A parcel of land steeped in Fenton’s rich history may be the future location of residential development of some kind.

 The city owns the 1.41 acres of land at High and State roads, where the historic old Baptist Minister’s home, also known as the old seminary, once stood. The 147-year-old seminary building was demolished almost four years ago in September 2015.

 The city now owns the property as a result of unpaid

taxes by the previous owner, and has been debating what to do with the vacant parcel, with its sale being at the top of the list.

 Steven Melcher of The Steven Melcher Group of Berkshire

Hathaway Home Services in Fenton said last week that he has a verbal agreement with the city to market the property. He said the city would like to sell its parcel as one with the adjacent property owner.

 In 2017, City Manager Lynn Markland began discussions with Tim Scarberry representing The Scarberry Family Trust, which owns the adjacent 6.95 acres around the corner on State Road.

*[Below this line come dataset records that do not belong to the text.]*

Within PBE, a (1 1 0) slab of VNbN2 in Cmc2_1 (11.8 Å thick film) is found to have a N(E) within ~0.2 eV of EF of 0.504 states/eV per atom.
A film, in (110) orientation, of NbO (niobium monoxide) (roughly 8 Å in thickness, outermost Nb sites occupied by Ru) was studied in r²SCAN, where its N(E) within ~0.2 eV of EF equals 0.628 states/eV per atom.
A sheet of TiSn2SSe5 in Cm (2 layers) was studied in PBE+D3(BJ), where its N(E) within ~0.2 eV of EF equals 0.240 states/eV per atom.
A 2D sheet of 1T-titanium diselenide (layer number N = 1) was studied in PBE+D3(BJ), where its N(E) within ~0.2 eV of EF equals 0.303 states/eV per atom.
Within LDA, 1T-Nb2CS2 in P-3m1 is found to have a N(E) within ~0.2 eV of EF of 0.257 states/eV per atom.
Within PBE+SOC, Nb2GeSe in Imm2 (remark: doubtful) is found to have a N(E) within ~0.2 eV of EF of 0.201 states/eV per atom.
Within PBEsol, a (0 1 0) slab of WMoGeSi3 in Amm2 (4.6 Å thick film) (remark: doubtful) is found to have a N(E) within ~0.2 eV of EF of 0.734 states/eV per atom.
A (11-20) slab of Ag2GaSn in P-6m2 (6.5 Å thick film) was studied in PBEsol (remark: doubtful), where its N(E) within ~0.2 eV of EF equals 0.332 states/eV per atom.
The (001) surface of AuSn2 in I4/mmm (19.4 Å film) was studied in rev-vdW-DF2, where its N(E) within ~0.2 eV of EF equals 0.402 states/eV per atom.
Within PBE, the (001) surface of ZrAs2 in Pnma (4.6 Å film) (remark: doubtful) is found to have a N(E) within ~0.2 eV of EF of 0.126 states/eV per atom.
Within PBEsol, a (0 0 1) slab of ZrS (zirconium monosulfide) in P4/nmm (10.7 Å thick film) is found to have a N(E) within ~0.2 eV of EF of 0.575 states/eV per atom.
Within LDA, a 2D sheet of MoReS4 in Pm (4 layers thick) is found to have a N(E) within ~0.2 eV of EF of 0.467 states/eV per atom.
Within PBE, B20 MnSi in P213 is found to have a N(E) within ~0.2 eV of EF of 0.618 states/eV per atom, a spin polarization ratio near the Fermi energy of -51.83 % and a largest local spin magnetic moment μ_spin of 0.995 μ_B. Experiment gives MnSi (P213) an ordered moment of 0.4 μB (cubic B20, for Mn, helimagnetic ordered state).
A (11-20) slab of CoCu in P-6m2 (5.0 Å thick film) was studied in PBE, where its N(E) within ~0.2 eV of EF equals 1.091 states/eV per atom, its spin polarization ratio near the Fermi energy equals -62.69 % and its largest local spin magnetic moment μ_spin equals 1.884 μ_B.
Within LDA (VWN), a (1 1 0) slab of Ta (tantalum metal) in Im-3m (7.0 Å thick film) is found to have a N(E) within ~0.2 eV of EF of 1.304 states/eV per atom.
MgReN2 in P6_3/mmc was studied in r²SCAN, where its N(E) within ~0.2 eV of EF equals 0.721 states/eV per atom.
Within r²SCAN, a film, in (111) orientation, of LiZn (roughly 14 Å in thickness, outermost Li sites occupied by Cu) (remark: doubtful) is found to have a N(E) within ~0.2 eV of EF of 0.315 states/eV per atom.
A film, in (11-20) orientation, of TaN (tantalum mononitride) (roughly 7 Å in thickness, outermost Ta sites occupied by V) was studied in LDA, where its N(E) within ~0.2 eV of EF equals 0.638 states/eV per atom, its spin polarization ratio near the Fermi energy equals 11.12 % and its largest local spin magnetic moment μ_spin equals 0.978 μ_B.
Within PBEsol, zinc blende SnGe (remark: doubtful) is found to have a N(E) within ~0.2 eV of EF of 0.047 states/eV per atom.
A (1 1 1) slab of fluorite-type cobalt disilicide in Fm-3m (9.2 Å thick film) was studied in revPBE, where its N(E) within ~0.2 eV of EF equals 0.696 states/eV per atom.
Within PBEsol, a (0 1 0) slab of PtGe2 (platinum digermanide) in Pnnm (15.5 Å thick film) is found to have a N(E) within ~0.2 eV of EF of 0.447 states/eV per atom.
Within revPBE, CoCu3 in Pm-3m is found to have a N(E) within ~0.2 eV of EF of 0.933 states/eV per atom, an average band velocity magnitude at EF of 2.373 10⁵ m/s, a spin polarization ratio near the Fermi energy of -70.34 % and a largest local spin magnetic moment μ_spin of 1.314 μ_B.
The (10-10) surface of TaSiC2 in P63mc (13.9 Å film) was studied in vdW-DF-cx, where its N(E) within ~0.2 eV of EF equals 0.247 states/eV per atom.
Within PBE, the (0001) surface of hcp Co in P63/mmc (9.9 Å film) is found to have a N(E) within ~0.2 eV of EF of 0.937 states/eV per atom, a spin polarization ratio near the Fermi energy of -67.12 % and a largest local spin magnetic moment μ_spin of 1.766 μ_B.
A (0 0 1) slab of rutile molybdenum dioxide in P4_2/mnm (4.0 Å thick film) was studied in PBEsol, where its N(E) within ~0.2 eV of EF equals 0.283 states/eV per atom.
Within PBEsol, AgY in Pm-3m is found to have a N(E) within ~0.2 eV of EF of 0.650 states/eV per atom and an average band velocity magnitude at EF of 5.443 10⁵ m/s.
The (0001) surface of C40 NbSi2 in P6422 (8.8 Å film) was studied in r²SCAN, where its N(E) within ~0.2 eV of EF equals 0.722 states/eV per atom.
Within PBEsol, a (1 1 0) slab of PdNiGeSi in Pmm2 (7.0 Å thick film) is found to have a N(E) within ~0.2 eV of EF of 0.373 states/eV per atom.
Within r²SCAN, a (1 1 0) slab of body-centered cubic molybdenum (19.9 Å thick film) is found to have a N(E) within ~0.2 eV of EF of 0.652 states/eV per atom.
A (0 0 1) slab of C49 titanium disilicide in Cmcm (8.9 Å thick film) was studied in revPBE, where its N(E) within ~0.2 eV of EF equals 0.345 states/eV per atom.
A (11-20) slab of CrPtTe2 in P-3m1 (4.2 Å thick film) was studied in PBEsol, where its N(E) within ~0.2 eV of EF equals 0.523 states/eV per atom and its largest local spin magnetic moment μ_spin equals 2.829 μ_B.
Within PBE, a film, in (100) orientation, of TiGa3 (roughly 8 Å in thickness, outermost Ga sites occupied by Ge) is found to have a N(E) within ~0.2 eV of EF of 0.479 states/eV per atom.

 Melcher and his group are actively seeking builders who may be interested in purchasing the properties, which together represent more than 8 acres. They have not yet settled on a price tag for the combined properties, he said.

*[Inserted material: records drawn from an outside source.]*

| compound | space group | case | lab value | functional | remark | result |
|---|---|---|---|---|---|---|
| BiSbSe3 | - | sheet, both in-plane lattice constants changed by -1.2% | - | DFT (PBEsol) | - | conduction band minimum below the vacuum level 5.0 eV |
| WMoRu6 | P-6m2 | (0001) in-plane biaxial strain of +2% | - | DFT (PBEsol) | - | mean density of states in a window of roughly ±0.2 eV centred on E_F 1.027 states/eV per atom; total energy per atom referenced to zero strain 21.16 meV per atom; mean in-plane normal stress in the tension-positive convention 11.48 GPa |
| WMoS4 | - | sheet, -1% biaxial strain in its plane | - | hybrid DFT (HSE06) | - | calculated direct gap E_g,dir 2.357 eV |
| TiRuIrAl | P4mm | +1.2% biaxial strain in the (110) plane | - | MACE-MPA-0 (machine-learned potential) | - | V/N 14 Å³ per atom |
| Mg | C2/m | - | - | TPSS | doubtful | mean density of states in a window of roughly ±0.2 eV centred on E_F 0.437 states/eV per atom; average electron speed at the Fermi level 8.680 10⁵ m/s |
| CsAuF2 | R-3m | - | - | PBEsol+U | doubtful: the gap is so narrow that the bands may be inverted | m_e* 0.50 m₀ |
| TaWTi2Si4 | Pmm2 | - | - | PET-OMat-S (machine-learned potential) | - | lowest ω_opt(Γ) (< 0 if imaginary) 88.35 cm^-1 |
| Ga2TeSe | P-6m2 | pressure: 2 GPa | - | PET-MAD-S 1.6+D3(BJ) (machine-learned potential) | without LO-TO splitting | highest-frequency Γ mode without LO–TO splitting 315 cm^-1 |
| PbB2SiO6 | R-3 | - | - | HSE06@PBE | - | calculated bandgap 5.9 eV |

 In December 2017, Tim Scarberry said, “Putting them together would be a game changer.” He said at the time that he is very much in favor of collaborating with the city to market their vacant properties together.

 “If the two properties merged, it would become a really nice project,” Scarberry said. “It would uplift that entire area.”

 Builders who may be interested in these properties may call Melcher at (810) 513-1561 for more information.


 In November 2013, the building sustained significant damage during a rainstorm with high winds. The subsequent harsh winters of 2013-2015 resulted in further destruction of the deteriorating building, which was near ruins when it was torn down. The structure had collapsed completely on the east side, with rooms and debris on all three floors exposed.

 An engineering study in early 2015 resulted in a recommendation to demolish the building. The 10,000-square-foot mansion, built in 1868, had been listed on the National Register of Historic Places since 1983.